Update (2016-05-24): MacUpdate started using their installer for my DropDMG app but stopped when I asked.

2 Comments RSS · Twitter

I'd rather not say

This is a growing trend. In this specific case, MacUpdate reverted the Skype download to the official one. You mentioned being logged in. There is much more to it than that. There is your OS and browser version. Your referral URL. Your IP address. Various other tracking agents. All of this can be analyzed in real-time to determine whether you are an influential blogger or a newbie. The blogger downloads, tests, finds no adware, and recommends. Within minutes, all the newbies get adware. While I'm not an influential blogger, I have been the chump who recommended an adware-laded app I had tested as safe only minutes earlier.

I don't think it is right to single out MacUpdate. They still provide a valuable service to their subscribers. It is just that they use adware wrappers to increase that (relative) value.

You can't even suggest direct links or even Mac App Store links to avoid adware either. Developers have access to the same server logic and adware networks and some of them use it. The really clever ones publish apps in the Mac App Store, then use Apple's own policies as an excuse to post a URL (conveniently hosted by Apple) to an updated version of the app that installs adware.

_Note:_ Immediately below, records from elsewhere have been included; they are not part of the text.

O 7.99 2.438 18.057
O 10.576 6.174 18.17
O 0.735 0.774 18.41
Si 7.421 3.854 18.568
O 3.706 4.807 18.721
Si 2.024 1.75 18.77
O 1.432 3.181 19.236
Si 2.576 7.873 19.176
O 9.869 9.731 19.272
O 2.96 9.428 19.363
Si 10.848 0.025 19.559
Si 10.871 6.512 19.732
O 1.151 7.487 19.812
O 2.892 1.051 19.952
O 3.67 7.041 20.016
O 7.364 3.932 20.19
Si 3.822 5.453 20.209
O 9.896 1.089 20.354
O 0.127 5.1 20.512
O 9.712 7.384 20.483
Si 2.561 10.559 20.461
Si 1.28 3.96 20.645
Si 9.312 8.949 20.626
O 0.965 10.484 20.619
O 5.254 5.275 20.894
O 7.725 8.98 21.025
O 2.654 4.73 21.056
Si 6.46 4.382 21.46
O 1.012 2.795 21.743
Si 9.387 0.548 21.803
O 9.841 9.945 21.857
O 3.253 10.364 21.875
O 7.766 0.47 21.953
O 5.804 3.102 22.2
Si 7.271 9.933 22.286
O 5.688 9.741 22.42
O 7.267 5.248 22.567
O 10.033 1.506 22.93
Si 4.38 10.482 22.991
Si 0.493 2.189 23.136
O 4.832 0.975 23.388
O 9.688 4.91 23.461
O 8.73 7.287 23.493
Si 5.262 2.5 23.578
Si 8.31 5.739 23.697
O 7.906 9.668 23.773
O 1.365 1.094 23.983
O 3.917 3.252 24.154
O 0.588 3.407 24.189
O 1.043 5.937 24.34
O 3.742 9.797 24.3
Si 10.898 4.806 24.516
Si 8.883 8.582 24.469
O 6.422 2.703 24.72
O 10.343 9.014 24.902
O 3.3 7.237 24.957
O 5.597 8.45 25.438
Si 3.978 8.655 25.39
Si 2.131 6.251 25.498
Si 1.146 1.16 25.604
Si 3.428 3.359 25.688
O 8.144 8.116 25.885
O 2.839 4.835 25.976
O 10.7 1.706 26.09
O 10.342 4.806 26.055
O 2.276 2.283 26.213
Si 6.289 2.658 26.345
O 1.518 10.735 26.267
In 8.237 5.469 26.392
O 4.69 2.914 26.637
Si 6.711 8.329 26.565

A periodic cell (Ga20HIn20O149Si35Zn20, charge +1), relaxed in r2SCAN:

This is the finish line in the "race to the bottom".

This came up at last nights' Boston Macintosh Users Group meeting.
Personally, as someone who supports Macs for a living, this is a shame, as it means I can no longer trust MacUpdate to have my clients download software from there, if I don't know whether they will be installing adware/crapware that they will then have to pay me to uninstall, or I'll have to uninstall under their support contract (thus making more work for me).

It's even more of a shame, as I've bought several of the MacUpdate Bundles in the past including their Fall one, just a couple of months ago.

I also think that this behaviour - re-wrapping packages without the devs consent, actually crosses several ethical boundaries. So, yes I will single out MacUpdate, because I expect more from from them. "Behaviour that is rewarded is repeated" - Cordelia Vorkosigan. Whoever is doing it, they should be hammered for doing this kind of thing.

As a result, I plan to A) email MacUpdate to "register my displeasure" and B) find out if it makes sense to report this to Apple and work towards getting them to add this kind of thing to Gatekeeper, if that's feasible.

The last thing I want is to have OS X turn into the kind of user minefield that Windows has been.